Revelation 2012

KOLT Run Creations announces first full season

KOLT Run Creations’ Kelley Ogden (left) gets dragged into a full season by Lisa Thew.

KOLT Run Creations’ Kelley Ogden (left) gets dragged into a full season by Lisa Thew.

Photo By anne stokes

For more information about KOLT Run Creations’ upcoming season, including special offers, visit its website at http://koltruncreations.com.

Kelley Ogden and Lisa Thew were pleasantly surprised by Sacramento’s theatrical scene when they arrived here six years ago—and they promptly began to add their own flavor to the mix, starting up KOLT Run Creations.

Both earned their theatrical stripes in Chicago, where they worked at the Steppenwolf Theatre Company. They’ve done work with a number of other local companies—Ogden has worked with Capital Stage, Big Idea Theatre and Main Street Theatre Works, while Thew has directed with Resurrection Theatre—and they’ve staged an average of one show per year as KOLT Run (garnering plenty of accolades, as well as Elly nominations).

But that quiet start is about to get louder with the first full season from the troupe, which has added some associate artists and is beginning the process of incorporating as a nonprofit.

“The way it’s been the last five years for us as a company has been about can we produce and can we produce quality,” Ogden told SN&R.

“And to find people to work with who share our vision,” added Thew.

Now that they have some experience; a list of successful productions that included an Elly-winning Crime & Punishment and the recent staging of Jean Anouilh’s Antigone; and associate artists Patrick Murphy, Kellie Yvonne Raines, Brian Rife and Nastassya Ferns, the plan is to expand to a full season of shows—including an original work.
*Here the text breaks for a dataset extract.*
Compound & Symmetry & Case & Theory & Remark & Result & experiment \\
\hline
Na2MnVO4 & C2/m & - & PBE+U & - & volume 11 A^3/atom & - \\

“The shows we want to do really have to do with the dichotomy, or the intersection, if you will, of who we are as individuals and what is expected of us or how we are perceived in the greater community,” said Ogden. “That’s been a common theme in all of our shows, and it’s something that we really wanted to capture.”

Selecting shows started with reading potential scripts at their home for most of the summer. Both KOLT’s associate artists and other local artists participated; they’d gather, read, and then discuss the plays under consideration.

“Those perspectives have been very valuable,” said Thew. “The artists know whereof they speak.”

That collaborative process led to a 2012 season of four plays, which they’re calling “Revelation 2012.”

It’s a selection of intense plays that “focus on the stories of people who live on the fringes of society; people who are in the dark; people that you don’t see,” said Ogden. “Frequently, if we can empathize with people like them, we find out interesting things about ourselves.”

The season opens on February 3, with Where We’re Born by Lucy Thurber. This drama looks at the fallout when a local girl who went away to college comes back to the rural, working-class town she left behind. Sacramento actress Jessicah Neufeld has been cast in the lead.

Opening April 27, KOLT will give Rachel Axler’s Smudge its regional premiere. This is a very dark comedy—by an Emmy-winning writer for The Daily Show—about a couple whose plans to begin a family are derailed when they give birth to a baby that’s, uh, kinda weird.

“The baby is different in a lot of ways—developmentally, physically, psychically—it’s a very different baby,” said Ogden.

The third show, opening October 12 (pending rights), is Caryl Churchill’s Vinegar Tom, a feminist classic by the British playwright that includes original music. KOLT is planning to mix it up in this production by showcasing a different vocalist in each weekend’s performance.

Finally, the company has an original work in development. Church of the Gay Agenda is a tent revival/political satire/guerilla theater mash-up, and has its roots firmly planted in recent GLBT and religious issues. Staged as an audience-participation “church service,” it will feature the amazing Rev. Poppa Cherry, who will urge homophobes to repent and embrace the total gayness of organized religion.

Consider it a full-blown celebration of church and stage.

“We will make sure that our unsung heroes are getting their due,” said Thew.

Church of the Gay Agenda will be held in various locations throughout the area in an old-fashioned tent, just like any good revival, with an anticipated premiere during Coming Out Day festivities this October 11. The rest of the season’s shows will be produced in KOLT Run’s current home, the Ooley Theatre.